To do
List all the means that the text on the cooperative contract below names as being used in overt power-plays.

The Cooperative Contract

Vann Joines

The cooperative contract was developed to promote cooperation rather than competition among people in getting their basic
needs met. The primary assumptions behind the contract are as follows: People tend to get into competition and use
competitive behaviors (rescuing, power-plays, secrets and lies) when they perceive some scarcity. In human relationships,
there is not a scarcity of the basic things we need. There is enough time, energy, and attention to go around. People can get
their basic needs met far better through cooperation than through competition.

 

Contract Agreements

  1. ASK FOR 100% OF WHAT YOU WANT, 100% OF THE TIME, with the understanding that the other person has the right to
    say “Yes” or “No”. “Yes” does not mean “Yes” forever. It means “Yes” for right then, so that when the other person is
    ready she/he can say, “I’d like to stop now.”
    In the same way, “No” does not mean “no” forever. It means “No” for right then, so that if the other person says “No”,
    you can ask him/her when she/he would be willing to do what you have asked.
  2. TO NOT RESCUE. Rescuing can take several forms:
    One way of rescuing can be to say “Yes” when you really want to say “No”, and agree to do things you really don’t want
    to do.
    Another way of rescuing is to do something for someone else, that they have the ability to do for themselves, without
    asking them if they would like for you to do that.
    The intention in rescuing is to be “helpful.” The actual effect is to discount the other person’s ability and to treat them
    as though they are inadequate. Rescuing builds up resentment in both people.
    PROCEDURE: The basic rule of thumb is to ask before you do something.
  3. TO NOT USE POWER-PLAYS. Power-plays are attempts to make someone else do something they don’t want to do. Power
    plays do not respect the other person’s right to say “No”. Power-plays may be overt or covert:
    OVERT POWER-PLAYS are carried out from an one-up position in which I use my physical strength, organizational position,
    money, power, influence, etc. to attempt to make someone else do something I want.

Source material
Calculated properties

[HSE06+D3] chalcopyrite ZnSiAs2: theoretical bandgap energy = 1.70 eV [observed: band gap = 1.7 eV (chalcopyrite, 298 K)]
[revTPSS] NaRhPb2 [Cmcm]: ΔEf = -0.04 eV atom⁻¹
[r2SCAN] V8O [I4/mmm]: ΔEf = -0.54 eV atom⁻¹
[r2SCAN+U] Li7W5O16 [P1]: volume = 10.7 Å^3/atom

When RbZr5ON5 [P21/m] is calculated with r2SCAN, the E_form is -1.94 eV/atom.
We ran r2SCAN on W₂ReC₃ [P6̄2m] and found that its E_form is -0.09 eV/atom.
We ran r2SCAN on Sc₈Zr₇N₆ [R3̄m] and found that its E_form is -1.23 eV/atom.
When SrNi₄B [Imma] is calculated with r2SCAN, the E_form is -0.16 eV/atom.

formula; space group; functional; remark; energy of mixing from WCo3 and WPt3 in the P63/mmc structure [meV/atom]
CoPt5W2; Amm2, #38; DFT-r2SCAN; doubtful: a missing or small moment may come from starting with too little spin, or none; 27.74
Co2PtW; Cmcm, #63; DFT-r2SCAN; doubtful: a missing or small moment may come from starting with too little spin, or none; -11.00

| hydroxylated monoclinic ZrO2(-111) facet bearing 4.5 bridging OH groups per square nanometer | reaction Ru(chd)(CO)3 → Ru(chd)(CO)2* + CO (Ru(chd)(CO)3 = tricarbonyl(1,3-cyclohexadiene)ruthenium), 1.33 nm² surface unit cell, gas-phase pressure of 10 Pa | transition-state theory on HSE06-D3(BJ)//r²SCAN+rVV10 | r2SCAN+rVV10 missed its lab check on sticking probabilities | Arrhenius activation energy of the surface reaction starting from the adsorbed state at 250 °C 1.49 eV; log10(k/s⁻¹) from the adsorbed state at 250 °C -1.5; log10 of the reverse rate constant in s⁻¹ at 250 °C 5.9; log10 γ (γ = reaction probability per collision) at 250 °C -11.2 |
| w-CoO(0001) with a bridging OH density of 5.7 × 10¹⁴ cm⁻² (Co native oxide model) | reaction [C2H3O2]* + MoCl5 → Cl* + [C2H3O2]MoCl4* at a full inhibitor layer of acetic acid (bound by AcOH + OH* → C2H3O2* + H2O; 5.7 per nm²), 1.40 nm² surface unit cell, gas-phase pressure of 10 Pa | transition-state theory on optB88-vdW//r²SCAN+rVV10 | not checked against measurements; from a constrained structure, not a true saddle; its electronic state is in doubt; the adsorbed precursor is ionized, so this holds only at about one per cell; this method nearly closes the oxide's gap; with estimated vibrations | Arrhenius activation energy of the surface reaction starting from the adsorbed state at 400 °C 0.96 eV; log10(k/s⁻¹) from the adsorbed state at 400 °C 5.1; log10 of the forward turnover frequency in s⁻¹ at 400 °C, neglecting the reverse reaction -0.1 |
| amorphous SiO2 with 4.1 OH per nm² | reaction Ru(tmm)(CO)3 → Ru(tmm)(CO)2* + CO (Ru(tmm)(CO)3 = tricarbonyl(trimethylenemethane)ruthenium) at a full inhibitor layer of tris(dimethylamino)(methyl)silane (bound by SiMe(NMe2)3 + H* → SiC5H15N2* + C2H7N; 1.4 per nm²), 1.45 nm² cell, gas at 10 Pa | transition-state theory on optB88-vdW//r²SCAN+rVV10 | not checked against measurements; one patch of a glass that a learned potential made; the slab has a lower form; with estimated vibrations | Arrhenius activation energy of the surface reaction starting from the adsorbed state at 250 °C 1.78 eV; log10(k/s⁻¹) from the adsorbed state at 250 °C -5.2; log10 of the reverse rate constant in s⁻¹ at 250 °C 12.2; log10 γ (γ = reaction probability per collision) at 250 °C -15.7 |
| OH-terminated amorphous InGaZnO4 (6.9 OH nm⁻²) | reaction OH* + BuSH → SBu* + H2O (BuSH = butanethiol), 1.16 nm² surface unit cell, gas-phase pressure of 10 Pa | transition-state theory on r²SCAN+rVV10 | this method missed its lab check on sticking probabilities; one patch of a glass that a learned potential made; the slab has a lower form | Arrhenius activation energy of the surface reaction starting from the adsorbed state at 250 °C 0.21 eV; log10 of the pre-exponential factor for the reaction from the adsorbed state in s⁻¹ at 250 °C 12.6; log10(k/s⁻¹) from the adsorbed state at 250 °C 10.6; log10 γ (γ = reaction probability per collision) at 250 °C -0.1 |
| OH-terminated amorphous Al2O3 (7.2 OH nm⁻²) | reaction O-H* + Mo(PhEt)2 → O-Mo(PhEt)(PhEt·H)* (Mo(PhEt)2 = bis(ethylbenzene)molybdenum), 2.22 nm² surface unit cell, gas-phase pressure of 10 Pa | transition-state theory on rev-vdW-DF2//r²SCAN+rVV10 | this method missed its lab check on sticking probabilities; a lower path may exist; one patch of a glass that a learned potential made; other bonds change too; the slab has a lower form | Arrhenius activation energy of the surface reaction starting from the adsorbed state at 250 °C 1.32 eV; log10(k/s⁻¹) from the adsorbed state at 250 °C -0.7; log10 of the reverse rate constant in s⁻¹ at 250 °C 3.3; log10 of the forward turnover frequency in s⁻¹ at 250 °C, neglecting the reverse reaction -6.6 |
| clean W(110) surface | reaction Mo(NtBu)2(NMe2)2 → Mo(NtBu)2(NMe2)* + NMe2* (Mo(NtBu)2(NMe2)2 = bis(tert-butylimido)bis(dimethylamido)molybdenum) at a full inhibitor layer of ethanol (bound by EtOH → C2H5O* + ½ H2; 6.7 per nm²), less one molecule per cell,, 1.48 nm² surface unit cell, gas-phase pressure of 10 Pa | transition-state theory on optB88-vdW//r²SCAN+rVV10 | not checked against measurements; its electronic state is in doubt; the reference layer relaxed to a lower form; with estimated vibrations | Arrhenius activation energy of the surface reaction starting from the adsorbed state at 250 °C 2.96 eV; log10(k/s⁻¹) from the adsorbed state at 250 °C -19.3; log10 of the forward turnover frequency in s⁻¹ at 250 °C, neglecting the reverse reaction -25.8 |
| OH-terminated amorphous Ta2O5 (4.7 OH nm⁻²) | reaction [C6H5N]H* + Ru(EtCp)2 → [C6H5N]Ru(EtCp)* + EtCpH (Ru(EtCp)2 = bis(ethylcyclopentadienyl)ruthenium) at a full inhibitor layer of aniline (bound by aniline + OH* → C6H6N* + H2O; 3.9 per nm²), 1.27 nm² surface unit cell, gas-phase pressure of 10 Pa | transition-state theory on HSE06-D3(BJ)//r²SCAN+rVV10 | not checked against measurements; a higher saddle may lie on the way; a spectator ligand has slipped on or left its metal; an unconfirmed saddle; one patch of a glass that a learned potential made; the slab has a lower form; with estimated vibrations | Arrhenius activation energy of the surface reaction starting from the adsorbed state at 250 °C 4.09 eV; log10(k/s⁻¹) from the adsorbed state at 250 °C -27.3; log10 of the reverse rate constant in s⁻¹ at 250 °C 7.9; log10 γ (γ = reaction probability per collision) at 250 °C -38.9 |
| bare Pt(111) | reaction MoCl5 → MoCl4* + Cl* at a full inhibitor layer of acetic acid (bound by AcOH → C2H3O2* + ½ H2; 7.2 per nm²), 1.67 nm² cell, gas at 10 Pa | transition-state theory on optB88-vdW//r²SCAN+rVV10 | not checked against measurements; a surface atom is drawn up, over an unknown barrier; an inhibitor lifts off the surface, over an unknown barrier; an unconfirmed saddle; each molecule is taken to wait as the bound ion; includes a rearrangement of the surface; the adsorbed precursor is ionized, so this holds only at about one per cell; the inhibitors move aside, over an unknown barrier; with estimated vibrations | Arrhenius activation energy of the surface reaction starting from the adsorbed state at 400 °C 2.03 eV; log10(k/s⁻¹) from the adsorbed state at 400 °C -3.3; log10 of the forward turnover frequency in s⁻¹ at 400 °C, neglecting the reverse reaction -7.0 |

Task result
Physical strength, organizational position, money, power, and influence.